In the United States today, we mix a cocktail of poison and inject it into people's veins. A week ago the Supreme Court said that's not a bad way to kill a criminal. It doesn't sound so bad as the Chinese method, though the Chinese used to temper the punishment by sedating the criminal with opium, and killing him or her long before lopping off the last ounce of flesh.
We sedate the criminals we kill, too -- at least we think we do. One of three liquids used in our lethal cocktails is supposed to dull the pain of death. Maybe it does, but why so much screaming and contorted and writhing expressions on some of the ones we kill?

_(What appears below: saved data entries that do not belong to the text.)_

Simulation summary

ZnSiPAs (space group No. 156) was studied in PBEsol+D3(BJ), where its cell volume per atom equals 19.7 A^3/atom.
Within DFT (PBE), ZrSi3O8 (space group No. 10) is found to have a cell volume per atom of 9.2 A^3/atom.
Within DFT (PBE), SnSi3C4 (space group P3m1) is found to have a cell volume per atom of 11.9 A^3/atom.
C (space group No. 227) ((001) biaxial strain, ε = -1%) was studied in PBE+D3, where its calculated band-gap energy equals 4.15 eV. When unstrained C (diamond, Fd-3m) is measured, the band gap is 5.5 eV (300 K).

Compound  Space group  Case  Theory  Remark  Isotropic ²⁹Si hyperfine coupling a [MHz]  Axial ²⁹Si hyperfine coupling b (A∥ = a + 2b) [MHz]
diamond cubic Si  Fd-3m  C on Si's site next to interstitial Co, charge 0, spin 1/2, about C2v symmetry, nucleus: Si with 1 C at 1.99 Å, 1 Co at 2.37 Å and 3 Si at 2.44 to 2.46 Å, 2.37 Å from the atom with the most spin, mean of 2 alike  DD-PBE0 on HSE06 geometries  the isotropic part lacks core polarization  3.57  -5.31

When Al substituting for one Si atom at a depth of 0.5 Å in Si-terminated tetragonal MoSi2(112) is calculated with rev-vdW-DF2, the signed vertical distance of Al above the clean slab's top atoms is -0.28 Å, the off-center displacement of Al is 0.19 Å, the distance from the aluminum atom to its nearest silicon neighbor is 2.58 Å, the distance from the aluminum atom to its nearest molybdenum neighbor is 2.69 Å, the Bader net atomic charge Q(Al) is 1.28 e and the maximum displacement of the host atoms is 0.16 Å.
Calculated properties

Calculations on CuAu-ordered copper aluminum selenide (-1.6% uniaxial strain along [110]) with PET-MAD-S 1.6+D3(BJ) (machine-learned potential) yield an E_strain of 0.755 meV per atom and a σ (uniaxial, tension positive) of -0.696 GPa.
With DFT-r2SCAN, we obtain for cubic ceric oxide (-3% biaxial strain in the (110) plane) an E_strain of 23.28 meV per atom and a half-trace of the in-plane stress tensor (compression negative) of -9.539 GPa.
Calculations on barium gallium niobium oxide (Ba2GaNbO6) (Fm-3m) (-3% biaxial strain in the (111) plane) with CHGNet 0.3.0 (machine-learned potential) yield an E_strain of 21.95 meV per atom and a half-trace of the in-plane stress tensor (compression negative) of -9.067 GPa.
Calculations on Al5C3N (P63mc) (+2% biaxial strain in the (0001) plane) with DFT (LDA) yield an E_strain of 11.56 meV per atom and a half-trace of the in-plane stress tensor (compression negative) of 8.299 GPa.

Computed values

Hg₅STe₄ [R3m] / PET-OMat-S (machine-learned potential) / formation energy from the elements -0.13 eV/atom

According to r2SCAN+rVV10, the reaction SiH3CH3(g) → SiH2CH3* + H* (dissociative adsorption) at two neighbouring top atoms (bare C and bare C) on otherwise H-covered 4H-SiC(000-1) (0.98 nm² cell) (remark: its electronic state is in doubt) has a d(Si–C) at the TS (bond formed) of 2.66 Å, a d(H–C) at the TS (bond formed) of 1.83 Å, a transition-state interatomic distance of the Si–H bond broken in the reaction of 1.59 Å and a lower bound on the imaginary vibrational wavenumber of the transition state of 451 1/cm.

Computed values

optPBE-vdW run on CaLaBi6 (P4/mmm), neutral Bi vacancy (next to 8 Bi, 2 Ca and 2 La), 32-atom cell (remark: doubtful) finished: DOS within ~0.4 eV of EF = 0.604 states/eV per atom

Calculated properties

Ti8C4N3O [R-3m], B substituting for C (site 1 of 2), 1 in 8 / OFR2 (remark: doubtful: it includes the strain energy of another functional's geometry) / substitution energy 1.21 eV
PbO (lead(II) oxide) [P4/nmm, no. 129] / SevenNet-0+D3(BJ) (machine-learned potential) (remark: doubtful: it relaxed to a cell whose proportions differ from the given one's by over 8%) / volume 19.9 Å³/atom; vs experiment: volume = 19.63 Å³/atom (78 K, diffraction)
Sc4AsSe4 [I4/m, no. 87], (001)-oriented surface, 5.4 Å thick / r²SCAN / work function 3.61 eV
intermetallic Nb2Pt2Ag3Pd5 [Cm, no. 8] / HSE / density of states within about 0.4 eV of the Fermi level 0.334 states/eV per atom / energy of mixing from NbPtPd4 and NbPtAg4 in the Cmmm structure -53.21 meV/atom
Sn4SbP2 [R-3m, no. 166] / GGA-PBEsol / formation energy -0.04 eV/atom
Sc2O2ClBr, tellurium substituting for bromine (Te_{Br}) in a sheet, on 1 of 4 sublattice sites / r²SCAN+D3(BJ) (remark: doubtful: it includes the strain energy of another functional's geometry) / substitution energy 3.05 eV
AgCu2PS4 [Pmn2_1, no. 31], cadmium substituting for silver (Cd_{Ag}), on 1 of 4 sublattice sites / r²SCAN / substitution energy 0.61 eV
PtNi2Si3 [R3m], (11-20) surface, 5.6 Å film / HSE12 / density of states within about 0.2 eV of the Fermi level 0.232 states/eV per atom
intermetallic TaW2Mo [Immm, no. 71], (010)-oriented surface, 8.9 Å thick / vdW-DF3-opt1 / density of states within about 0.2 eV of the Fermi level 0.681 states/eV per atom
intermetallic RuCuAl4 [P4/nbm, no. 125], (101)-oriented surface, 11.7 Å thick / GGA-PBEsol / surface energy 1.55 J/m2
YRhNiB2C [I-4m2, no. 119], (100)-oriented surface, 7.2 Å thick / LDA (remark: doubtful: it includes the strain energy of another functional's geometry) / surface energy 2.56 J/m2
MgY2Rh [P4/mmm], In substituting for Mg, 1 in 8 / r²SCAN / substitution energy -1.19 eV
hafnium titanium carbide HfTi4C5 [I4/m, no. 87], (110)-oriented surface, 9.8 Å thick / LDA (remark: doubtful: it includes the strain energy of another functional's geometry) / surface energy 2.95 J/m2
CaCo2SiP [I4mm], Rh substituting for Co, 1 in 10 / r²SCAN+rVV10 / substitution energy -0.72 eV
intermetallic TaMoRh3Co3 [P-6m2, no. 187] / HSE12 / density of states within about 0.4 eV of the Fermi level 0.275 states/eV per atom / spin polarisation near the Fermi level -13.75 % / largest spin moment on one atom 2.033 μB
yttrium chromium carbide Y2Cr2C3 [C2/m, no. 12], boron substituting for carbon (B_{C}) (3-fold site), on 1 of 12 sublattice sites / HSE / substitution energy 0.17 eV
Computed values

- intermetallic Mg6AgZn (#139): PBEsol lowest optical phonon at the zone centre (negative if imaginary) 59.09 cm⁻¹, resistivity from phonons at 300 K (in the basal plane) 6.428 μΩ cm, resistivity from phonons at 300 K (along c) 6.753 μΩ cm, electron-phonon coupling constant λ 0.358, electrons' mean free path at 300 K 15.11 nm
- L12-ordered CrPt3: optB88-vdW lowest optical phonon at the zone centre (negative if imaginary) 112.8 cm⁻¹
- GeBiTe3 (R-3), +4.5% uniaxial strain along [1-100], other dimensions held: r²SCAN+D3(BJ) lowest optical phonon at the zone centre (negative if imaginary) 30.42 cm⁻¹
- intermetallic CaMgAu2 (#123): HISS lowest optical phonon at the zone centre (negative if imaginary) 59.14 cm⁻¹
Simulation summary

- Mg2MnPI3 (P3m1): r²SCAN+rVV10 largest atomic moment 3.88 μB, magnetisation 0.00 T, lead of parallel spins over the best other order -400.6 meV per magnetic atom
- MnPdSi2Th (P42/mmc, tetragonal): r2SCAN (remark: the magnetic order is undecided) largest atomic moment 3.43 μB, magnetisation 0.00 T, size of the spin polarisation at Fermi level 0.0 %, lead of parallel spins over the best other order -3.4 meV per magnetic atom
- ClFe3O6Sr2 (P21, monoclinic): r2SCAN (remark: the magnetic order is undecided) largest atomic moment 3.47 μB, magnetisation 0.00 T, lead of parallel spins over the best other order -454 meV per magnetic atom
- Mn2O6Sn (P42/mnm, tetragonal): r²SCAN+rVV10 largest atomic moment 2.45 μB, magnetisation 0.00 T, lead of parallel spins over the best other order -42.8 meV per magnetic atom
- Cl6MnRb2 (Fm-3m, cubic): r²SCAN+U+rVV10 largest atomic moment 3.16 μB, magnetisation 0.00 T, lead of parallel spins over the best other order -3 meV per magnetic atom
- NaMn2ScO6 (Pmmn): r2SCAN largest atomic moment 2.34 μB, magnetisation 0.00 T, lead of parallel spins over the best other order -47.5 meV per magnetic atom
- MgMnSiO4 (Pc): PBE largest atomic moment 3.94 μB, magnetisation 0.00 T, lead of parallel spins over the best other order -10 meV per magnetic atom
- AsMnRh (P-62m, hexagonal): r2SCAN largest atomic moment 3.94 μB, magnetisation 0.00 T, size of the spin polarisation at Fermi level 0.0 %, lead of parallel spins over the best other order -15 meV per magnetic atom; vs measured: ordered moment 3.55 μB (for Mn, roughly, at 6 K, by neutron diffraction)
- I3RbV (P63/mmc, hexagonal): r²SCAN+rVV10 largest atomic moment 2.60 μB, magnetisation 0.00 T, lead of parallel spins over the best other order -88 meV per magnetic atom; vs measured: ordered moment 1.4 μB (for V, extrapolated to 0 K)
- Ni2SiW (P3m1, trigonal): r2SCAN largest atomic moment 0.38 μB, magnetisation 0.13 T, size of the spin polarisation at Fermi level 20 %, lead of parallel spins over the best other order 1 meV per magnetic atom
- Hg2NiO6W (P1, triclinic): r2SCAN largest atomic moment 1.57 μB, magnetisation 0.00 T
- CuO5Pb4 (C2/m, monoclinic): r2SCAN largest atomic moment 0.62 μB, magnetisation 0.00 T, lead of parallel spins over the best other order -10 meV per magnetic atom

Computed values

compound & space group & method & remark & result \\
\hline
KFe2Se3 & Cmcm & r2SCAN & without LO-TO splitting & maximum zone-center phonon frequency (no LO-TO splitting) 313 cm⁻¹ \\
Ca$_3$Si$_2$O$_7$ & P2$_1$/c & r2SCAN & without LO-TO splitting & maximum zone-center phonon frequency (no LO-TO splitting) 1050 cm⁻¹ \\
V$_2$Fe$_3$Ge$_2$ & R3m & r2SCAN & - & specific heat at constant volume at 298 K 0.373 J g⁻¹ K⁻¹ \\
epsilon-TiO & - & r²SCAN+U & - & average linear TEC at T = 1000 K 11.7 ×10⁻⁶ K⁻¹; average linear TEC at T = 1300 K 11.9 ×10⁻⁶ K⁻¹ \\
Computed values

| Crystal | Symmetry | System | Functional | Theoretical band gap Eg [eV] | experiment |
|---|---|---|---|---|---|
| orthorhombic BaAu2SiS4 | C222_1 | - | HSEsol | 1.69 | - |
| tetragonal TlGaSe2 | I4/mcm | - | HSE06 | 1.06 | TlGaSe2 (monoclinic, C2/c): band gap 1.95 eV (indirect) |
| Ra2HgBi2 | Ibam | - | HSE06 | 0.31 | - |
| monoclinic Hf5Sn2Se12 | C2/m | - | r²SCAN+rVV10 | 0.85 | - |
| Cs2SrSn4Se10 | P1 | - | HSE06 | 2.07 | - |
| monoclinic LiGd2ZnAl2 | C2/m | - | r²SCAN | 0.00 | - |
| cubic Ti4Ta3V | Im-3m | no spin | r²SCAN | 0.00 | - |
| rhombohedral CdAl2ThO6 | R32 | - | HSE06 | 4.65 | - |
| rhombohedral SrGe(BO3)2 | R-3 | - | HSE06 | 6.50 | - |
| orthorhombic Cs2NiO2 | Immm | no spin | r²SCAN+rVV10 | 0.70 | - |
| trigonal CsLiMg2Bi2 | P-3m1 | - | HSE06 | 1.16 | - |
| tetragonal AgIn2AsTe2 | I-4m2 | - | r²SCAN+rVV10 | 0.12 | - |
| orthorhombic KGaO2 | P2_12_12_1 | - | HSE06 | 4.92 | - |
| RbAlTe2 | I-4m2 | - | r²SCAN | 1.56 | - |
| GaTaO4 | Pc | - | DD-r²SCANH with spin-orbit coupling | 5.56 | GaTaO4 (P2/c): band gap 4.61 eV (powder, diffuse reflectance) |
| monoclinic Zr2CuP | P2_1/m | - | PBEsol | 0.00 | - |
| rhombohedral TlYS2 | R-3m | - | HSE06 | 2.05 | - |
| tetragonal Rb3Cd2F7 | I4/mmm | - | HSE06 | 5.61 | - |
| hexagonal MgHfO2 | P6_3/mmc | - | HSE06 | 1.33 | - |
| orthorhombic Rb(ClO4)Ne | Cmcm | - | DD-r²SCANH with spin-orbit coupling | 11.24 | - |
| Li2BeSiO4 | Pc | - | DD-r²SCANH | 10.40 | - |
| orthorhombic K2InCl3 | Cmmm | - | HSE06 | 3.97 | - |
| hexagonal Lu3Pt2CuIn3 | P-62m | - | r²SCAN | 0.00 | - |
| monoclinic KScH2As2O8 | C2/c | - | r²SCAN+rVV10 | 4.83 | - |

The Supreme Court said it isn't cruel. Certainly not like the old Chinese way; certainly not like the disemboweling and dismembering Western nations used to practice, until one by one they gave up killing by any fashion, leaving the United States alone still trying to find a perfect way for the government to take the life of a helpless man or woman or, sometimes, boy or girl.
The authors say of the comparative methods of slaughter, "It is hard to see much distinction in degrees of cruelty." It is hard to see much honor in it, either.